From the figure below, it is clear that Pig
takes 1/20th lines of code as compared to MapReduce program. Also, the
development time for Pig is about 1/16th as compared to that of MapReduce
program.
Advantages
of Pig include:
·
Pig is much higher level declarative language than MapReduce
which increases programmer productivity, decreases duplication of effort and
also opens the MapReduce programming system to more users.
·
Pig insulates Hadoop complexity from the user.
·
Pig is similar to SQL query where the user specifies the “what”

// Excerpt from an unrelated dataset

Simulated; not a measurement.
{"title": "Later ligand exchange, on hydroxylated monoclinic HfO₂(-111), with 2.3 terminal OH and 2.3 bridging OH per nm²: first Hf(NEt₂)₄ binds at O–H and loses NEt₂ as HNEt₂; and in this step the grafted group loses NEt₂ as HNEt₂ to another O–H", "sort": "later ligand exchange", "process": "Steps of this sort occur in a precursor's half-cycle of atomic layer deposition. These molecules and this surface are one of many combinations that were calculated for comparison, and need not be a working process.", "equation": "O–H* + O–Hf(NEt₂)₃* → (O)₂Hf(NEt₂)₂* + HNEt₂", "notation": "A star marks what is bound to the surface. The atoms before a grafted atom count the surface's hydrogens that its ligands have taken, and it may be bonded to more. NEt₂ is diethylamido.", "surface": "hydroxylated monoclinic HfO₂(-111), with 2.3 terminal OH and 2.3 bridging OH per nm², carrying the product of O–H* + Hf(NEt₂)₄ → O–Hf(NEt₂)₃* + HNEt₂. Its Hf atom is bonded to two O of the face's own", "molecules": ["Hf(NEt₂)₄, tetrakis(diethylamido)hafnium", "HNEt₂, diethylamine"], "series": [{"series": "on several surfaces: first Hf(NEt₂)₄ binds at X–H and loses NEt₂ as HNEt₂; and in this step the grafted group loses NEt₂ as HNEt₂ to another X–H", "what_changes": "the surface", "here": "hydroxylated monoclinic HfO₂(-111), with 2.3 terminal OH and 2.3 bridging OH per nm²"}, {"series": "on hydroxylated monoclinic HfO₂(-111), with 2.3 terminal OH and 2.3 bridging OH per nm²: first HfL₄ binds at O–H and loses L as HL; and in this step the grafted group loses L as HL to another O–H", "what_changes": "the ligand L", "here": "NEt₂"}, {"series": "on hydroxylated monoclinic HfO₂(-111), with 2.3 terminal OH and 2.3 bridging OH per nm²: Hf(NEt₂)₄ loses one NEt₂ after another, the first as it arrives from the gas", "what_changes": "the number of ligands already lost", "here": 1}], "method": {"slab": "The slab was cut from the bulk crystal, with 3 trilayers, of which the lowest is held. Water was split on it, at places that were sought with the learned potential PET-MAD and ranked in r²SCAN+rVV10. Its back has the same ending, which is held too. The cell has r²SCAN+rVV10's own lattice constants. A terminal OH can lean over to bridge two Hf at almost no change of energy, so an adsorbate can move it. On the like face of ZrO₂ every OH is bridging. For this record DFT relaxed all but the 45 held atoms of the slab's 171 (Hf₃₇C₁₂H₄₁N₃O₇₈), in a periodic cell of 11.87 by 12.09 Å at 114° (1.31 nm²) that is 30 Å high.", "dft": "Plane-wave PAW DFT in our DFT code, with a cutoff of 540 eV (around which the plane waves fade out), the Γ point alone, Gaussian smearing of 0.01 eV and a dipole correction. Each gas is one molecule in a box, at the same cutoff. Structures were converged on r²SCAN+rVV10's own forces, to 0.03 eV/Å unless a doubt says otherwise, by our optimiser, in which a learned potential only chooses the next point. Each energy is then a single point with a search for lower electronic states, magnetic ones included. The values in HSE06-D3(BJ), rev-vdW-DF2, RPBE and ωB97M-V are such single points on r²SCAN+rVV10's structures, and not those methods' own minima or saddles. RPBE has no dispersion term, so can put a state that dispersion binds, as it does a large adsorbed molecule, far too high.", "search": "Paths were searched with the potential PET-MAD (PET-MAD-S 1.6, learned from r²SCAN without spin), with D3(BJ) added. From 24 choices of reacting atoms it relaxed 263 poses with the bonds half made, tried to climb from 34 of them to saddles, and drove the bonds from 20 other starts, and found 30 paths, repeats included. The choices were of these sorts: at an OH bonded to two Hf, with that group's own hydrogen; at an O atom bonded to three Hf, with the proton of a neighbour, an OH bonded to two Hf; with the proton of an OH bonded to two Hf, the Hf keeping the bonds that it has. A second learned potential made 189 further searches for saddles. 3 of the lowest paths were then tried in DFT. The record gives one that runs downhill from the gas if there is one, and otherwise the lowest, preferring those without side reactions. Each saddle has a negative curvature in DFT, and was followed down on both sides. A lower path, or another reaction altogether, may exist.", "zero_point_terms": "They are harmonic, from the vibrations of 17 atoms at and around the reacting bonds, with all the others held.", "warnings": "The optimiser's points go through the program's interface for dynamics, which can warn of a trajectory's energy whenever the search jumps to an unrelated structure. A real change of electronic state at a given structure shows against its single point, and is then listed as a doubt."}, "known_errors": ["This sort of step missed our check against measurements. Against 4 measured apparent activation energies, of silanes with silica's OH and of water with Al–CH₃, with zero-point terms added, r²SCAN+rVV10 was off by 0.27 eV on average (31% of their mean size), and too low in 2. On the same structures the error was 0.26 eV (30%) in HSE06-D3(BJ), 0.28 eV (33%) in rev-vdW-DF2, 0.48 eV (56%) in RPBE. Of 5 differences over 0.3 eV between those cases, r²SCAN+rVV10 had the right sign in 3, and was off by 0.45 eV (55%) on average. One reference was measured in supercritical CO₂, and one is our slope through two measured rates. No barrier of a metal precursor, or on a nitride, was checked. As a rough test of energies, one molecule's ligand exchanges in r²SCAN+rVV10 released this share of a whole cycle's measured heat, which includes the film's condensation: 72% for Al₂O₃.", "In 97 random steps of this kind, searched with one potential, a second search with twice the tries found a path more than 0.1 eV lower, or one with no barrier, in 16, where barriers averaged 0.9 eV. Three slower ones hadn't ended, and neither search can find a mechanism that wasn't among its routes.", "On our structures, mostly of non-metals, VASP's single points repeated 133 of r²SCAN+rVV10's barriers to 0.008 eV on average (1% of their mean size), and 159 reaction energies to 0.012 eV (1%). A finer k-mesh moved such values by under 0.01 eV on average (under 1%), and by 0.17 eV at most.", "Energies are electronic ones, extrapolated to no smearing, with no zero-point, thermal or entropy terms and no spin–orbit coupling. They hold for this slab and coverage, and the slab's size wasn't varied for this case."], "doubts": ["Some of these results are doubtful; see the notes after them."], "reacting_bonds": {"site_and_mechanism": "with the proton of an OH bonded to two Hf, the Hf keeping the bonds that it has", "bonds_to_form": ["H119–N129"], "bonds_to_break": ["O116–H119"], "bonds_free_to_break_or_stay": ["Hf100–N129", "Hf126–N129"]}, "outcome": "One saddle was found on the path. The step's largest rise is from the surface before the step to the products apart.", "values": [{"quantity": "barrier", "definition": "The energy of the saddle less that of the surface before the step. The path itself starts 0.45 eV above the latter, and no barrier between those two was calculated.", "eV": {"r²SCAN+rVV10": 0.71, "HSE06-D3(BJ)": 0.77, "rev-vdW-DF2": 0.59, "RPBE": 0.45, "ωB97M-V": 0.84}, "agreement": "The slab's 4 methods with dispersion span 0.25 eV, or 35% of r²SCAN+rVV10's value.", "zero_point_term_to_add_eV": {"r²SCAN+rVV10": -0.13}}, {"quantity": "reverse barrier", "definition": "The energy of the saddle less that of the path's end.", "eV": {"r²SCAN+rVV10": 0.43, "HSE06-D3(BJ)": 0.46, "rev-vdW-DF2": 0.44, "RPBE": 0.62, "ωB97M-V": 0.52}, "agreement": "The slab's 4 methods with dispersion span 0.09 eV, or 21% of r²SCAN+rVV10's value.", "zero_point_term_to_add_eV": {"r²SCAN+rVV10": -0.18}}, {"quantity": "largest rise", "definition": "Each method's own largest rise from one state to a later one, between the reactants and the products, among the states that it calculated. In r²SCAN+rVV10 it's from the surface before the step to the products apart.", "eV": {"r²SCAN+rVV10": 1.22, "HSE06-D3(BJ)": 1.25, "rev-vdW-DF2": 0.96, "RPBE": 0.45, "ωB97M-V": 1.43}, "agreement": "The slab's 4 methods with dispersion span 0.47 eV, or 39% of r²SCAN+rVV10's value.", "zero_point_term_to_add_eV": {"r²SCAN+rVV10": 0.02}}, {"quantity": "reaction energy", "definition": "The energy of the products apart less that of the surface before the step. It's negative where the step releases energy. The surface after was relaxed from this path's end, and may not be in its lowest form.", "eV": {"r²SCAN+rVV10": 1.22, "HSE06-D3(BJ)": 1.25, "rev-vdW-DF2": 0.96, "RPBE": -0.57, "ωB97M-V": 1.43}, "agreement": "The slab's 4 methods with dispersion agree on the sign, and span 0.47 eV, or 39% of r²SCAN+rVV10's value. RPBE, without dispersion, has the opposite sign to r²SCAN+rVV10.", "zero_point_term_to_add_eV": {"r²SCAN+rVV10": 0.02}}, {"quantity": "reaction energy to the lowest product found", "definition": "The same equation's energy, to the lowest product of a separate search over sites and conformers, which a learned potential proposed and DFT relaxed. No path to that product was calculated. This case's series take this value. Its route or site: at an O atom bonded to three Hf, with the proton of a neighbour, an OH bonded to two Hf. In it Hf100 is bonded to O121, O112, O94, O79, O88, O109 and O103; O103 is bonded to Hf91, Hf99, Hf126 and Hf100; O116 is bonded to Hf91, Hf126 and Hf107; Hf126 is bonded to O121, N159, O116, N144, O103 and O109.", "eV": {"r²SCAN+rVV10": 0.6, "HSE06-D3(BJ)": 0.58, "rev-vdW-DF2": 0.35, "RPBE": -1.48, "ωB97M-V": 0.73}, "agreement": "The slab's 4 methods with dispersion agree on the sign, and span 0.38 eV, or 63% of r²SCAN+rVV10's value. RPBE, without dispersion, has the opposite sign to r²SCAN+rVV10."}, {"quantity": "reaction energy before anything leaves", "definition": "The energy of the path's end less that of the surface before the step.", "eV": {"r²SCAN+rVV10": 0.28, "HSE06-D3(BJ)": 0.32, "rev-vdW-DF2": 0.15, "RPBE": -0.17, "ωB97M-V": 0.32}, "agreement": "The slab's 4 methods with dispersion agree on the sign, and span 0.17 eV, or 61% of r²SCAN+rVV10's value. RPBE, without dispersion, has the opposite sign to r²SCAN+rVV10.", "zero_point_term_to_add_eV": {"r²SCAN+rVV10": 0.05}}, {"quantity": "desorption energy of what leaves", "definition": "The energy of the products apart less that of the path's end. It includes the surface's relaxation afterwards, and no barrier to it was searched for.", "eV": {"r²SCAN+rVV10": 0.94, "HSE06-D3(BJ)": 0.94, "rev-vdW-DF2": 0.82, "RPBE": -0.4, "ωB97M-V": 1.11}, "agreement": "The slab's 4 methods with dispersion agree on the sign, and span 0.29 eV, or 31% of r²SCAN+rVV10's value. RPBE, without dispersion, has the opposite sign to r²SCAN+rVV10.", "zero_point_term_to_add_eV": {"r²SCAN+rVV10": -0.03}}], "rate_constants": {"about": "log₁₀ of rates in s⁻¹ over one saddle at one site, by harmonic transition-state theory. Each takes its method's energies, and r²SCAN+rVV10's quantum vibrations of the atoms that the zero-point terms cover, with those under 50 cm⁻¹ raised to that. The spread is that of the methods with dispersion. It isn't the whole error, since tunnelling, other paths, anharmonic motion and the other atoms' entropy are left out. None is given where a barrier is too low for the theory, or from a molecule that the method binds by under 3kT. They haven't been checked against measurements, and aren't rates of growth or etching.", "tables": [{"of": "From the surface before the step over the saddle. The products lie above this saddle, so the whole step can be far slower.", "rates": [{"celsius": 100, "log10_per_second": {"r²SCAN+rVV10": 4.9, "HSE06-D3(BJ)": 4.0, "rev-vdW-DF2": 6.5, "RPBE": 8.4, "ωB97M-V": 3.1}, "spread_in_decades": 3.4}, {"celsius": 200, "log10_per_second": {"r²SCAN+rVV10": 6.6, "HSE06-D3(BJ)": 5.9, "rev-vdW-DF2": 7.9, "RPBE": 9.4, "ωB97M-V": 5.2}, "spread_in_decades": 2.7}, {"celsius": 300, "log10_per_second": {"r²SCAN+rVV10": 7.8, "HSE06-D3(BJ)": 7.1, "rev-vdW-DF2": 8.8, "RPBE": 10.0, "ωB97M-V": 6.6}, "spread_in_decades": 2.2}, {"celsius": 400, "log10_per_second": {"r²SCAN+rVV10": 8.6, "HSE06-D3(BJ)": 8.0, "rev-vdW-DF2": 9.4, "RPBE": 10.5, "ωB97M-V": 7.6}, "spread_in_decades": 1.8}]}, {"of": "Backwards from the path's end over the saddle. The molecule can desorb instead, so this doesn't rank gases by how readily they react.", "rates": [{"celsius": 100, "log10_per_second": {"r²SCAN+rVV10": 9.3, "HSE06-D3(BJ)": 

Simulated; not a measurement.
{"material": "Pbcn Rh₂S₃(100) on F-43m GaSb(100)", "family": "junctions of semiconductors and insulators", "design": {"substrate": "GaSb", "film": "Rh2S3", "fit": 1}, "method": "One abrupt interface between two stoichiometric slabs in vacuum, at 0 K, with the film strained to the substrate. Indices are on the axes of each space group's standard setting. Each crystal was relaxed beforehand in r²SCAN+rVV10 in VASP. The learned potential PET-MAD ranked its faces and endings, and with D3 chose the arrangement, and but for magnetic metals and some other magnets set the film's thinning and inner displacements and each slab's far face, which DFT holds as they are. r²SCAN+rVV10 in our DFT code (PAW, 480 eV, dipole correction) relaxed up to 6 Å on each side of the interface, and the same atoms of each slab alone, for up to three pairs of endings. The values are those of the pair with the highest work of separation less the cost of its two cuts, which is the potential's less what the bare slabs gain in DFT. Band edges are those of the unstrained bulk crystals in HSE06, plus any spin–orbit shift from r²SCAN in VASP, lined up by the atoms' potentials in each slab's middle, and followed to the interface along any field there.", "check_against_measurements": {"summary": "The valence offsets were compared with published measurements on 103 pairs, whatever face was measured, and the conduction offsets on 40, many of them derived from measured gaps. They were 0.91 and 0.93 eV off (root mean square). Half of the valence offsets were within 0.38 eV, but 19 missed by over 1 eV, and the worst by 3.9 eV. Sorted afterwards, those with a face that is said to be made neutral by a partly filled plane, or with a warning of a field, did no better than predicting no change, and those with a gap of over 6 eV were about 1.2 eV off. The work and the dipole are unchecked. About a fifth of the library was added after this comparison: most of its magnets, ordered alloys and semimetals, every crystal of over 24 atoms, and those with Pr, Nd or a noble gas.", "properties": {"valence offset": {"bar": "missed, with a mean error in a change of 0.92 eV, against a bar of 0.35 and 1.76 for predicting no change", "least_change_taken_as_resolved": "0.95 eV"}, "conduction offset": {"bar": "missed, with a mean error in a change of 0.70 eV, against a bar of 0.35 and 1.42 for predicting no change", "least_change_taken_as_resolved": "0.95 eV"}}}, "known_limit": "Our DFT code often warns that a k-mesh, which is shifted off Γ, lacks the crystal's symmetry. For 107 bulk crystals with that warning, the HSE06 gaps were within 0.1 eV of VASP's. Its effect on the slabs is untested.", "warnings": ["Nothing tests how far the two crystals would react in time, or whether this interface could be grown. Other faces, endings or oxygen contents can give very different values."], "caution": "Some of these results are doubtful; see the notes after them.", "substrate": {"formula": "GaSb", "space_group": "F-43m", "lattice_lengths_A": [6.11, 6.11, 6.11], "face": "(100)", "cells_in_the_ending": 2, "outer_planes_before_relaxing": "Ga, Sb₂ at 1.5 Å", "on_the_relaxed_bare_face": "each element's outermost atom lies at a depth of 0.0 Å for Ga and 0.1 Å for Sb", "hse06_gap_eV": 0.61, "r2scan_rvv10_gap_without_spin_orbit_coupling_eV": 0.49, "spin_orbit_coupling_included": true, "bare_ionisation_energy_eV": 4.34, "bare_electron_affinity_eV": 3.72}, "film": {"formula": "Rh2S3", "space_group": "Pbcn", "lattice_lengths_A": [8.486, 5.989, 6.145], "face": "(100)", "cells_in_the_ending": 1, "outer_planes_before_relaxing": "S₂, Rh₂ at 0.4 Å, S₂ at 1.3 Å, Rh₂ at 2.2 Å", "on_the_relaxed_bare_face": "each element's outermost atom lies at a depth of 0.0 Å for S and 0.5 Å for Rh", "note": "The lattice lengths are the unstrained crystal's, and the bare levels the strained film's.", "hse06_gap_eV": 1.14, "r2scan_rvv10_gap_without_spin_orbit_coupling_eV": 0.46, "spin_orbit_coupling_included": true, "bare_ionisation_energy_eV": 5.68, "bare_electron_affinity_eV": 4.54}, "fit": "1 cell of Rh₂S₃(100) on 2 of GaSb(100), with [001] along [001], in 37.3 Å² and 92 atoms; the film is strained by +2.0% and −0.6% in the plane and −0.3% along its normal", "values": {"valence_offset_eV": -0.52, "conduction_offset_eV": 0.01, "work_of_separation_J_per_m2": 1.41, "shortest_distance_across_A": 2.41, "interface_dipole_eV": 0.82, "alignment": "between types I and II, as the two conduction edges are nearly level"}, "standard_errors": {}, "definitions": {"valence_offset_eV": "The film's valence edge less the substrate's.", "conduction_offset_eV": "The film's conduction edge less the substrate's.", "work_of_separation_J_per_m2": "The energy to part the interface into two relaxed slabs, with the film still strained.", "shortest_distance_across_A": "The shortest distance between an atom of the substrate and one of the film.", "interface_dipole_eV": "How far joining raises the film's levels against the substrate's, from where a common vacuum level puts them."}, "search": ["the learned potential PET-MAD, with D3's dispersion, relaxed 32 placings of 2 pairs of endings, and has a work of separation of 1.33 J/m² for this one", "GaSb(100) is made neutral by a partly filled outer plane, and ends, before relaxing and in 2 cells of its face, in Ga, Sb₂ at 1.5 Å", "Rh₂S₃ ends, before relaxing and in one cell of its face, in S₂, Rh₂ at 0.4 Å, S₂ at 1.3 Å, Rh₂ at 2.2 Å"], "other_endings": ["in the same DFT with GaSb ending in Sb, Ga₂ at 1.5 Å, which ranks 0.16 J/m² behind: valence offset −0.56 eV, conduction offset −0.03 eV, dipole +0.18 eV and work of separation 1.48 J/m², with a bare ionisation energy of 4.94 eV for GaSb and S–Ga nearest across (its joined cell's furthest atom, of S, moved 1.13 Å; less sure, for a field in a slab, next to no gap in the joined cell and states deep in a bare slab's gap)"], "bonding": "shortest distance across 2.41 Å (S–Ga, the film's atom first); contacts within 1.17 times their covalent radii and 0.7 Å of both atoms' shortest: S–Ga 5.4 per nm² at 2.41–2.45 Å, Rh–Sb 5.4 per nm² at 2.66–2.76 Å, Rh–Ga 2.7 per nm² at 2.81 Å", "structure": {"cell_A": [[4.32, 4.32, 0.0], [-4.32, 4.32, 0.0], [0.0, 0.0, 61.44]], "symbols": "Ga Sb Sb Ga Ga Sb Sb Ga Ga Sb Sb Ga Ga Sb Sb Ga Ga Sb Sb Ga Ga Sb Sb Ga Ga Sb Sb Ga Ga Sb Sb Ga S S Rh Rh S S Rh Rh S S S S Rh Rh S S Rh Rh S S S S Rh Rh S S Rh Rh S S S S Rh Rh S S Rh Rh S S S S Rh Rh S S Rh Rh S S S S Rh Rh S S Rh Rh S S", "substrate_atoms": 32, "positions_from_the_learned_potential_A": [[-4.31, 4.32, 6.95], [1.84, 4.32, 7.07], [-1.82, 4.32, 7.06], [2.16, 2.16, 8.67], [2.16, 6.48, 8.67], [0.0, 2.15, 10.24], [-0.0, 6.49, 10.24], [-0.0, 0.0, 11.76], [-0.0, 4.32, 11.76], [2.16, 4.32, 13.29], [-2.16, 4.32, 13.29], [2.16, 2.16, 14.82], [2.16, 6.48, 14.82], [-0.0, 2.16, 16.35], [-0.0, 6.48, 16.35], [0.0, 0.0, 17.87], [0.0, 4.32, 17.87], [2.16, 4.32, 19.4], [-2.16, 4.32, 19.4], [2.16, 2.16, 20.93], [-2.16, 2.16, 20.93], [0.0, 2.16, 22.46], [-0.0, 6.48, 22.46], [0.0, 0.0, 23.98], [0.0, 4.32, 23.98], [2.13, 4.33, 25.52], [-2.13, 4.26, 25.49], [-2.06, 6.42, 26.97], [-2.12, 2.16, 27.14], [0.13, 1.91, 28.56], [-0.06, 7.03, 28.55], [0.38, 4.48, 29.14], [-0.38, 7.45, 54.49], [0.9, 1.86, 54.49], [-2.63, 4.08, 53.97], [1.85, 3.92, 53.97], [2.17, 6.1, 53.27], [-0.45, 4.4, 53.28], [-0.05, 2.18, 52.3], [-0.05, 6.5, 52.31], [2.14, 3.1, 51.87], [-3.45, 4.38, 51.87], [-1.25, 2.22, 50.28], [-0.01, 5.3, 50.28], [2.11, 4.36, 49.9], [-2.19, 4.34, 49.9], [1.79, 2.25, 49.0], [0.02, 8.35, 48.99], [-0.31, 6.23, 48.09], [-0.32, 1.92, 48.09], [-1.26, 4.06, 47.71], [1.82, 5.29, 47.71], [-0.34, 7.45, 46.05], [0.9, 1.9, 46.05], [-2.47, 4.08, 45.67], [1.86, 4.07, 45.67], [2.18, 6.18, 44.77], [-0.37, 4.41, 44.77], [-0.04, 2.19, 43.86], [-0.04, 6.52, 43.87], [2.15, 3.15, 43.48], [-3.41, 4.37, 43.49], [-1.25, 2.21, 41.82], [-0.01, 5.31, 41.82], [2.11, 4.36, 41.44], [-2.2, 4.35, 41.44], [1.79, 2.25, 40.54], [0.02, 8.35, 40.54], [-0.31, 6.23, 39.64], [-0.32, 1.92, 39.63], [-1.26, 4.06, 39.26], [1.82, 5.29, 39.25], [-0.34, 7.45, 37.59], [0.9, 1.9, 37.59], [-2.47, 4.08, 37.21], [1.86, 4.07, 37.21], [2.18, 6.18, 36.31], [-0.37, 4.41, 36.31], [-0.03, 2.18, 35.4], [-0.05, 6.52, 35.41], [2.14, 3.14, 35.03], [-3.41, 4.37, 35.02], [-1.25, 2.21, 33.39], [-0.05, 5.31, 33.4], [2.09, 4.34, 33.01], [-2.21, 4.35, 33.01], [1.73, 2.24, 32.05], [-0.01, 8.31, 32.07], [-0.35, 6.21, 31.21], [-0.38, 1.87, 31.18], [-1.37, 4.02, 30.76], [1.8, 5.27, 30.87]], "relaxed_positions_A": [[-4.31, 4.32, 6.95], [1.84, 4.32, 7.07], [-1.82, 4.32, 7.06], [2.16, 2.16, 8.67], [2.16, 6.48, 8.67], [0.0, 2.15, 10.24], [-0.0, 6.49, 10.24], [0.0, 0.0, 11.76], [0.0, 4.32, 11.76], [2.16, 4.32, 13.29], [-2.16, 4.32, 13.29], [2.16, 2.16, 14.82], [2.16, 6.48, 14.82], [0.0, 2.16, 16.35], [0.0, 6.48, 16.35], [0.0, 0.0, 17.87], [0.0, 4.32, 17.87], [2.16, 4.32, 19.4], [-2.16, 4.32, 19.4], [2.16, 2.16, 20.93], [-2.16, 2.16, 20.93], [0.0, 2.16, 22.46], [0.0, 6.48, 22.46], [0.0, 0.0, 23.98], [0.0, 4.32, 23.98], [2.12, 4.31, 25.53], [-2.13, 4.22, 25.5], [-2.04, 6.4, 26.97], [-2.15, 2.13, 27.17], [0.13, 1.88, 28.55], [-0.08, 7.16, 28.58], [0.4, 4.52, 29.05], [-0.37, 7.47, 54.46], [0.9, 1.88, 54.46], [-2.63, 4.11, 53.95], [1.85, 3.95, 53.95], [2.18, 6.12, 53.25], [-0.45, 4.43, 53.25], [-0.04, 2.21, 52.28], [-0.05, 6.53, 52.28], [2.15, 3.13, 51.85], [-3.45, 4.4, 51.84], [-1.25, 2.24, 50.25], [-0.01, 5.33, 50.26], [2.12, 4.39, 49.87], [-2.18, 4.37, 49.87], [1.79, 2.27, 48.97], [0.02, 8.37, 48.97], [-0.3, 6.26, 48.07], [-0.31, 1.94, 48.06], [-1.26, 4.09, 47.69], [1.83, 5.31, 47.68], [-0.33, 7.47, 46.02], [0.9, 1.92, 46.02], [-2.47, 4.11, 45.64], [1.86, 4.09, 45.64], [2.19, 6.21, 44.74], [-0.37, 4.43, 44.74], [-0.03, 2.22, 43.84], [-0.04, 6.55, 43.84], [2.15, 3.17, 43.46], [-3.41, 4.4, 43.46], [-1.25, 2.24, 41.79], [-0.01, 5.33, 41.8], [2.12, 4.39, 41.41], [-2.19, 4.38, 41.41], [1.79, 2.27, 40.51], [0.02, 8.37, 40.51], [-0.3, 6.26, 39.61], [-0.31, 1.94, 39.61], [-1.26, 4.09, 39.23], [1.83, 5.31, 39.23], [-0.33, 7.47, 37.57], [0.9, 1.92, 37.56], [-2.47, 4.11, 37.19], [1.86, 4.09, 37.18], [2.19, 6.21, 36.29], [-0.37, 4.43, 36.28], [-0.03, 2.21, 35.39], [-0.04, 6.55, 35.38], [2.15, 3.16, 34.99], [-3.41, 4.4, 34.99], [-1.25, 2.24, 33.37], [-0.04, 5.33, 33.36], [2.11, 4.36, 32.96], [-2.2, 4.39, 32.97], [1.76, 2.27, 31.98], [0.01, 8.34, 32.02], [-0.32, 6.22, 31.16], [-0.38, 1.92, 31.15], [-1.33, 4.04, 30.72], [1.82, 5.32, 30.82]], "largest_force_eV_per_A": 0.054}, "notes_on_the_results": {"warnings": ["GaSb's bare levels, and so the dipole, are those of its partly filled plane, and may be far from a real surface's. So may the line-up, where the crystals hardly bond.", "Alone, the slab of GaSb has rearranged, moving an atom of Ga by 1.3 Å, much as in the joined cell. Its bare levels are that slab's, and the work is measured against it."]}, "run_times": ["structure search with the learned potential PET-MAD and D3 (92 atoms): 256 s on 16 vCPUs (AMD EPYC).", "r²SCAN+rVV10 potentials and edges of a bulk crystal in our DFT code, 2 runs (2 to 20 atoms): 4 to 7 s each on 16 vCPUs (AMD EPYC).", "HSE06 band edges of a bulk crystal in our DFT code (2 atoms): 8 s on 16 vCPUs (AMD EPYC).", "HSE06 band edges of a bulk crystal in our DFT code (20 atoms): 10 s on 60 vCPUs (AMD EPYC).", "r²SCAN+rVV10 relaxation of a slab in our DFT code, 5 runs (32 to 92 atoms): 42 to 510 s each on 16 vCPUs (AMD EPYC, Intel Xeon).", "r²SCAN+rVV10 single point of a slab in our DFT code, 5 runs (32 to 92 atoms): 18 to 105 s each on 16 vCPUs (AMD EPYC)."]}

and leaves the “how” to the underlying processing engine.
Pig is
useful for:
·
time sensitive data loads
·
processing many data sources and
·
for analytic insight through sampling.
Pig is
not useful:
·
When processing really nasty data formats of completely
unstructured data (e.g. video, audio, raw human-readable text).
·
It is definitely slow in comparison to MapReduce jobs.
·
When more power is required to optimize the code.
Modes
of User Interaction with Pig
Pig has
two execution types:
·
Local Mode: To run Pig in local
mode, users need access to a single machine; all files are installed and run
using the local host and file system. Specify local mode using the -x flag (pig
-x local). Note that local mode does not support parallel mapper execution with
Hadoop 0.20.x and 1.0.0
·
MapReduce Mode: To
run Pig in mapreduce mode, users need access to a Hadoop cluster and HDFS
installation. Mapreduce mode is the default mode; user can,but don't need to,
specify it using the -x flag (pig OR pig -x mapreduce).
Pig
allows three modes of user interaction:
·
Interactive mode: The
user is presented with an interactive shell called Grunt, which accepts Pig
commands. Compilation and execution plan is triggered only when the user asks
for output through the STORE command.
·
Batch mode: In this mode, a user
submits a pre-written script called Pig script, containing a series of Pig
commands, typically ending with STORE. The semantics are indetical to
interactive mode.
·
Embedded mode: Pig
Latin commands can be submitted via method invocations from a Java program.
This option permits dynamic construction of Pig Latin programs, as well as
dynamic control flow.
The
Programming Language
There are 3 main/basic parts in Pig
programming language:
·
The first step in a Pig program is to LOAD the
data user want to manipulate from HDFS.
LOAD: Objects on which the processing is done is stored in Hadoop
HDFS. In order for a Pig program to access this data and do transformations on
the data, the program must first tell Pig what file (or files) it will require,
and that’s done through the LOAD 'data_file' command (where 'data_file'
specifies either an HDFS file or directory). If a directory
is specified, all the files in that directory will be loaded into the program.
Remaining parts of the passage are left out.